Dave Dee’s Government if he was Prime Minister: Beaky becomes Minister of Agriculture and Fisheries; Dozy becomes Minister of Roads and Works; Tich becomes Chancellor of the Exchequer, to look after the Bank of England; Mick becomes Minister of War.
26-30 Aug. 68
Radio Show: Jimmy Young Show, BBC Radio One, London, England (9:55 am-12:00 noon)
Dave Dee, Dozy, Beaky, Mick & Tich appear in this morning show, Monday to Friday
British single release: Graham Bonney – Frenzy / Something I’ve Got To Tell You (Columbia DB 8464)
Howard Blaikley wrote both sides of this single, one original and the second a Dave Dee cover
Fabulous 208 Page 31: Letter Box
MAD ON MICK
I’m crazy over Mick, of Dave Dee & Co., could you tell me what he likes and dislikes most? Paula Wilder, Chippenham, Wilts.
Sure! Mick likes lovely shirts (so do I!) but dislikes tea with sugar.
Page 15: “Dave Dee Digs” about the Dave Dee, Dozy, Beaky, Mick and Tich fan-club.
Page 22: A lot has been written about Dave Dee, Dozy, Beaky, Mick and Tich – but what are they really like? What makes them happy or sad? What events in their life do they particularly remember? Who are the people they get along with? This week JULIE WEBB begins the first of a five-week series about the group, starting with …
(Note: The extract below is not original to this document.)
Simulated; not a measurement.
{"formula": "Au4Ga3", "space_group": "I4/mmm", "property": "orbital make-up of the electronic states", "method": {"name": "r²SCAN, with Löwdin's projections of the states", "program": "our DFT code", "known_error": "In our tests on 61 crystals, our DFT code and VASP agreed within 0.05 eV on a centre and 1 point on a share nine times in ten, but another choice of orbitals often changes a share by 10 to 60% of itself, and typically moves a centre by 0.1 eV, or by 0.3 for an early metal's d and 0.7 for a metal's p."}, "notes": ["Our DFT code projects the states on free atoms' orbitals, made orthogonal by Löwdin's method, and our own script averages over energy, so counts and shares are approximate.", "A shell's centre is the mean energy of the middle 80% of its filled states, over all its element's atoms, and its marks are the means around their 10% and 90% points. Its count includes its share of the bonds, so a formally empty shell has one too.", "Energies are from the Fermi level, and states are counted down to −12 eV, or −17 for Ga 4s and Ga 4p. A shell may have gaps between its marks, so its centre is a mean and needn't be a level. Weight in a distant band can pull a mark far out, and the centre too.", "Densities of states are of both spins, and are converged to about 5%, except beside narrow peaks and in dips. Those at the Fermi level are averaged over about 0.1 eV, so beside a steep edge they take in its tail.", "The rest of the states lies in shells that aren't named, such as most elements' outer s, or in no orbital, as between the atoms. Most metals' empty p shells aren't projected on, so their neighbours' counts and shares take in part of that weight.", "These states are calculated without spin–orbit coupling, which would split Au 5d."], "structure": {"cell": {"a": 3.611, "c": 18.641}, "sites": [["Au", "4e", 0, 0, 0.1541], ["Au", "4e", 0, 0, 0.4279], ["Ga", "2a", 0, 0, 0], ["Ga", "4e", 0, 0, 0.292]], "relaxed_in": "r²SCAN", "starting_structure": "a calculated one from the Alexandria database"}, "values": {"filled_shells": {"Au 5d": {"electrons_per_atom": 9.6, "centre_eV": -4.96, "lower_mark_eV": -6.6, "upper_mark_eV": -3.3}, "Ga 4s": {"electrons_per_atom": 1.3, "centre_eV": -6.32, "lower_mark_eV": -9.9, "upper_mark_eV": -1.1}, "Ga 4p": {"electrons_per_atom": 2.2, "centre_eV": -4.32, "lower_mark_eV": -8.5, "upper_mark_eV": -0.7}}, "states_at_the_fermi_level_per_eV_per_atom": 0.21, "mean_states_per_eV_per_atom_in_ranges_from_the_fermi_level": {"−1.5 to 0 eV": 0.31, "−0.3 to 0 eV": 0.25, "0 to 0.3 eV": 0.2, "0 to 1.5 eV": 0.25}, "shares_at_the_fermi_level_percent": {"Ga 4p": 45, "Ga 4s": 20, "Au 5d": 17, "the rest": 18}, "states_at_the_fermi_level_per_eV_per_atom_of_its_element": {"Au 5d": 0.063, "Ga 4s": 0.098, "Ga 4p": 0.22}}, "ground_state": {"method": "r²SCAN", "program": "our DFT code", "energy_above_hull_meV_per_atom": 59, "magnetic_order": "none"}, "notes_on_the_results": {"notes": ["Within 1.5 eV of the Fermi level the density of states, per eV and atom and averaged over about 0.1 eV, is highest (0.35) at the upper end of that range. Within 1.5 eV of the Fermi level it is lowest (0.20) at +0.20 eV."]}, "run_times": {"this_property": ["Our DFT code, r²SCAN single point with density of states (7 atoms, 10×10×10 k-mesh, 19×19×19 k-mesh for the density of states): 15 s on 16 vCPUs (AMD EPYC)."]}}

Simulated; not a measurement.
{"formula": "Zr2Au3Zn5", "space_group": "Cmc2_1", "property": "plasma frequency and Fermi velocity", "method": {"name": "r²SCAN", "program": "The DFT code and BoltzTraP2 26.3.1", "known_error": "In our tests on 28 metals, its plasma frequencies missed the measured ones by 13% in the median and were mostly too high, most of all in the magnets Fe and FeSn, at 1.7 and 2.6 times the measured."}, "notes": ["BoltzTraP2 interpolated the bands from 744 irreducible k-points. The sums over the Fermi surface are at 300 K, without spin–orbit coupling. The plasma frequency is Drude's, unscreened. All electrons are taken to have one mean free path λ, which isn't calculated. Correlations that make electrons heavier are left out.", "These are the figures of the magnetic order that is given, and can change much with that order."], "caution": "The crystal's structure or ground state is in some doubt; see the notes after the results.", "values": {"plasma_frequency_eV": 3.44, "rms_fermi_velocity_1e5_m_per_s": 4.37, "resistivity_times_mean_free_path_1e-16_ohm_m2": 19.2, "lowest_plasma_frequency_eV": 1.92, "highest_plasma_frequency_eV": 4.45, "resistivity_times_mean_free_path_along_best_axis_1e-16_ohm_m2": 11.7, "resistivity_times_mean_free_path_along_worst_axis_1e-16_ohm_m2": 60.8, "spin_polarisation_of_current_percent": -7}, "structure": {"cell": {"a": 4.327, "b": 24.676, "c": 6.405}, "sites": [["Zr", "4a", 0, 0.0096, 0.0094], ["Zr", "4a", 0, 0.3266, 0], ["Au", "4a", 0, 0.105, 0.2888], ["Au", "4a", 0, 0.2721, 0.4875], ["Au", "4a", 0, 0.4481, 0.2216], ["Zn", "4a", 0, 0.1072, 0.7042], ["Zn", "4a", 0, 0.2047, 0.1914], ["Zn", "4a", 0, 0.2052, 0.7869], ["Zn", "4a", 0, 0.3755, 0.5173], ["Zn", "4a", 0, 0.4494, 0.8043]], "relaxed_in": "r²SCAN", "starting_structure": "a calculated one from the Alexandria database"}, "ground_state": {"method": "r²SCAN", "program": "dft", "energy_above_hull_meV_per_atom": 28, "magnetic_order": "ferromagnetic", "kind_of_order_is_decided_in_this_method": false}, "notes_on_the_results": {"notes": ["The plasma frequency is 4.45 eV along a, 3.46 along c and 1.92 along b, with a root mean square of 3.44.", "The resistivity times λ is 11.7 × 10⁻¹⁶ Ω m² along a, 18.3 along c and 60.8 along b, with a harmonic mean of 19.2.", "The mean plasma frequency is 2.34 eV for the majority spin and 2.52 eV for the minority spin, which add in squares. In these sums the two spins have 0.21 and 0.20 states per eV and atom, with root-mean-square velocities of 4.17 and 4.56 × 10⁵ m/s. With one relaxation time, the current's spin polarisation is 7%, in favour of the minority spin.", "The remaining notes are on the crystal's structure and ground state.", "The magnetic order is undecided, since the lowest states are too close to rank with confidence. DFT often gives a metal weak moments that the real one lacks, so this one's may not be real."]}, "run_times": {"this_property": ["r²SCAN single point with band energies, 8 runs (20 atoms, 336 k-points, spin-polarised): from 2.6 min (bands at 125 k-points) to 7.3 min (bands at 320 k-points) on 16 vCPUs, summing to 36 min.", "BoltzTraP2, band interpolation and Boltzmann transport, 4 runs (20 atoms, 25 bands): from 4 s (62 irreducible k-points) to 9 s (744 irreducible k-points) on 4 vCPUs (AMD EPYC), summing to 25 s.", "Together these used 9.7 vCPU-hours."]}}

(USA) Billboard August 31, 1968: Album Reviews
Time To Take Off–Dave Dee, Dozy, Mick & Tich.
Imperial LP 12402 (S)
This bright and sparkling album includes three of the group’s most recent singles, “Zabadak,” “The Legend Of Xanadu” and “Break Out,” and that should prove a powerful selling point. The program opens and closes with an exceptional Harold Blaikley ballad, “If No-One Sang,” and the numbers in-between are well balanced and diversified.
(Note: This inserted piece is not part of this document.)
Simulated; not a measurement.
{"formula": "CsCrI3", "space_group": "Pbcn", "property": "band gap and magnetic moments under pressure", "method": {"name": "r²SCAN+U+rVV10 (U = 1 eV on Cr), from cells of slightly less and more volume with the shape and atoms relaxed, at 0 K", "program": "dft", "known_error": "In our tests of r²SCAN on nine mostly stiff crystals without moments, the gap's dE/d ln V was on average 1.0 eV from the measured one and its dE/dP 7 meV per GPa, though a soft crystal's error per GPa can be many times that, and those tests say nothing of a magnet's slopes."}, "notes": ["The slopes leave out spin–orbit coupling, which can change them.", "The remaining notes are on the crystal's structure and ground state.", "In our tests on five chlorides and bromides, the gap in r²SCAN with a U was up to 1.5 eV too narrow.", "r²SCAN+U+rVV10 can choose the wrong magnetic order, or give one to a crystal that really has none."], "structure": {"cell": {"a": 8.145, "b": 13.855, "c": 6.936}, "sites": [["Cs", "4c", 0, 0.3357, 0.25], ["Cr", "4a", 0, 0, 0], ["I", "4c", 0, 0.841, 0.25], ["I", "8d", 0.25, 0.0858, 0.2122]], "relaxed_in": "r²SCAN+U+rVV10 (U = 1 eV on Cr)", "starting_structure": "a calculated one from the Materials Project"}, "values": {"gap_slope_with_pressure_meV_per_GPa": -142, "gap_slope_with_log_volume_eV": 2.1, "least_direct_gap_slope_with_log_volume_eV": 1.61, "log_moment_slope_with_log_volume": 0.11, "hydrostatic_bulk_modulus_GPa": 14.9}, "ground_state": {"method": "r²SCAN+U+rVV10", "program": "dft", "energy_above_hull_meV_per_atom": 0, "band_gap_eV": 1.02, "band_gap_with_spin_orbit_eV": 0.94, "magnetic_order": "antiferromagnetic"}, "notes_on_the_results": {"notes": ["With 2% less and more volume (steps of 0.02 in ln V), and the shape and atoms relaxed, in the same magnetic order, the pressure changes by +0.32 and −0.28 GPa, which is a bulk modulus of 14.9 GPa. Each 1% of volume changes a by 0.33%, b by 0.27% and c by 0.39%.", "The r²SCAN+U+rVV10 gap changes by −42 meV when squeezed and by +42 meV when stretched, so dE/d ln V is 2.10 eV and dE/dP is −141.6 meV per GPa.", "The least direct gap changes by −31 meV when squeezed and by +33 meV when stretched, so its dE/d ln V is 1.61 eV and its dE/dP is −108.1 meV per GPa.", "The integral of the spin density's size, which is 0.87 μB per atom, changes by −0.22% when squeezed and by +0.21% when stretched, so d ln m/d ln V is 0.11."]}, "run_times": {"this_property": ["r²SCAN+U+rVV10 relaxation in a fixed cell, 6 runs (20 atoms, 48 k-points, spin-polarised): from 64 s (3 steps) to 2.1 min (4 steps) on 16 vCPUs (AMD EPYC), summing to 9.4 min.", "r²SCAN+U+rVV10 single point with band energies, 3 runs (20 atoms, 48 k-points, bands at 40 k-points, spin-polarised): 36 to 59 s each on 16 vCPUs (AMD EPYC), summing to 2.5 min.", "Together these used 3.2 vCPU-hours."]}}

TV Performance: Beat-Club 34, ARD Radio Bremen, Bremen, Deutschland (Lip-Sync)
Hosted by Uschi Nerke & Dave Lee Travis (4:30-5:00 pm)
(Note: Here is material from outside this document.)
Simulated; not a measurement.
{"formula": "LiYAsH", "space_group": "P4/nmm", "property": "Bader charges", "method": {"name": "r²SCAN, with Bader's analysis of the density", "program": "our DFT code", "known_error": "In our tests on over 100 crystals, our DFT code's and VASP's mean charges of an element differed by 0.01 e in the median, and by about 0.3 e at most, in perchlorates, where our DFT code's match a calculation with all the electrons."}, "notes": ["A Bader charge is not an oxidation state: in a salt it's usually smaller, and in an alloy it also counts how the atoms share the space.", "Our own script averages the atoms' charges, and gives any maximum of the density on a bond between two like atoms of a non-metal or metalloid to those atoms."], "values": {"mean_charges_e": {"Li": 0.85, "Y": 1.86, "As": -1.99, "H": -0.72}, "mean_basin_volumes_Å3": {"Li": 3.5, "Y": 15.1, "As": 35.1, "H": 8.4}}, "structure": {"origin_choice": 2, "cell": {"a": 3.857, "c": 8.337}, "sites": [["Li", "2a", 0.75, 0.25, 0], ["Y", "2c", 0.25, 0.25, 0.3469], ["As", "2c", 0.25, 0.25, 0.7954], ["H", "2b", 0.75, 0.25, 0.5]], "relaxed_in": "r²SCAN", "starting_structure": "a calculated one, made by putting other elements into a structure from the Materials Project or the Crystallography Open Database and relaxing it with the learned potential PET-OMat"}, "ground_state": {"method": "r²SCAN", "program": "our DFT code", "energy_above_hull_meV_per_atom": 35, "magnetic_order": "none"}, "notes_on_the_results": {"notes": ["The remaining notes are on the crystal's structure and ground state.", "At its size, the gap in r²SCAN is typically 20 to 40% too narrow, by our tests, and can be under half the real one."]}, "run_times": {"this_property": ["Our DFT code, r²SCAN single point with Bader charges (8 atoms, 294 k-points): 12 s on 4 vCPUs (Intel Xeon)."]}}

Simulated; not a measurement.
{"formula": "Y5ScN6", "space_group": "C2/m", "property": "effective masses", "method": {"name": "r²SCAN without spin–orbit coupling or phonons, as the bare bands' conductivity masses, averaged over each edge's carriers at 300 K", "program": "The DFT code and BoltzTraP2 26.3.1"}, "notes": ["A carrier's mass is the harmonic mean over directions.", "The distance to the next band is the least at one k-point, among the states within 0.1 eV of the edge.", "Coordinates of k are in the reciprocal axes of the conventional cell."], "caution": "Some of these results are doubtful; see the notes after them.", "values": {"electron_mass_mₑ": 0.23, "electron_masses_by_direction_mₑ": {"at 34° from the normal to the bc plane": 0.23, "along b": 0.23, "at 34° from c": 0.25}, "electron_density_of_states_mass_mₑ": 0.62, "effective_density_of_conduction_states_at_300_K_per_cm3": 1.2e+19, "conduction_bottom_at": "zone-boundary point k = (0, 1, 0)", "distance_to_the_next_conduction_band_eV": 1.42, "hole_mass_mₑ": 0.5, "hole_masses_by_direction_mₑ": {"at 30° from a": 0.48, "at 30° from the normal to the ab plane": 0.52, "along b": 0.52}, "hole_density_of_states_mass_mₑ": 1.1, "effective_density_of_valence_states_at_300_K_per_cm3": 3e+19, "valence_top_at": "Γ", "distance_to_the_next_valence_band_eV": 0.0}, "structure": {"cell": {"a": 5.923, "b": 10.26, "c": 5.92, "beta": 109.47}, "sites": [["Y", "2a", 0, 0, 0], ["Y", "4g", 0, 0.335, 0], ["Y", "4h", 0, 0.1669, 0.5], ["Sc", "2d", 0, 0.5, 0.5], ["N", "4i", 0.2568, 0, 0.7452], ["N", "8j", 0.2443, 0.3375, 0.7455]], "relaxed_in": "r²SCAN", "starting_structure": "a calculated one from the Alexandria database"}, "ground_state": {"method": "r²SCAN", "program": "dft", "energy_above_hull_meV_per_atom": 35, "magnetic_order": "none"}, "notes_on_the_results": {"notes": ["The gap of these bands, 0.54 eV, is well under HSE06's with spin–orbit coupling, 1.05, so a light band's mass is probably too light.", "The remaining notes are on the crystal's structure and ground state.", "At its size, the gap in r²SCAN is typically 20 to 40% too narrow, by our tests, and can be under half the real one."], "on_the_method": {"known_error": "These bands' gap is far from HSE06's, which our tests don't cover, and a light band's mass can then be off by a factor of two or more."}}, "run_times": {"this_property": ["r²SCAN single point with band energies, 5 runs (12 atoms, 135 k-points): from 7 s (bands at 94 k-points) to 22 s (bands at 259 k-points) on 16 vCPUs, summing to 62 s.", "BoltzTraP2, band interpolation and Boltzmann transport (12 atoms, 4 bands, 611 irreducible k-points): 5 s on 4 vCPUs (Intel Xeon).", "Together these used 17 vCPU-minutes."]}}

The Equals: Baby Come Back; Tim Rose: Long Haired Boy; Top LP’s: 2. If No-One Sang (Dave Dee, Dozy, Beaky, Mick & Tich); Cupid’s Inspiration: Yesterday Has Gone; The Mirror: Gingerbread Man; Britain’s Top 7; Ranee & Raj: Feel Like A Clown; The Crazy World of Arthur Brown: Fire; The Rolling Stones: Jumpin’ Jack Flash (Repeated On Film); Beat-Club/BFBS Poll; Bruce Channel: Keep On; Dave Dee, Dozy, Beaky, Mick & Tich: Last Night In Soho.
The 1968 Beat-Club/BFBS Poll (British Forces Broadcasting Service) was still going on. This is the result according to this month’s viewers/listeners postcards:
Favourite Performance: 1) The Rolling Stones with “Jumpin’ Jack Flash”.
Favourite Album: 4) Hole In My Shoe by The Traffic, 3) Sensational Equals, 2) If No-One Sang by Dave Dee, Dozy, Beaky, Mick & Tich and 1) Ogden’s Nut Gone Flake by The Small Faces.
So Dave Dee & Co came second again, beating strong competition. Ready to win the following month.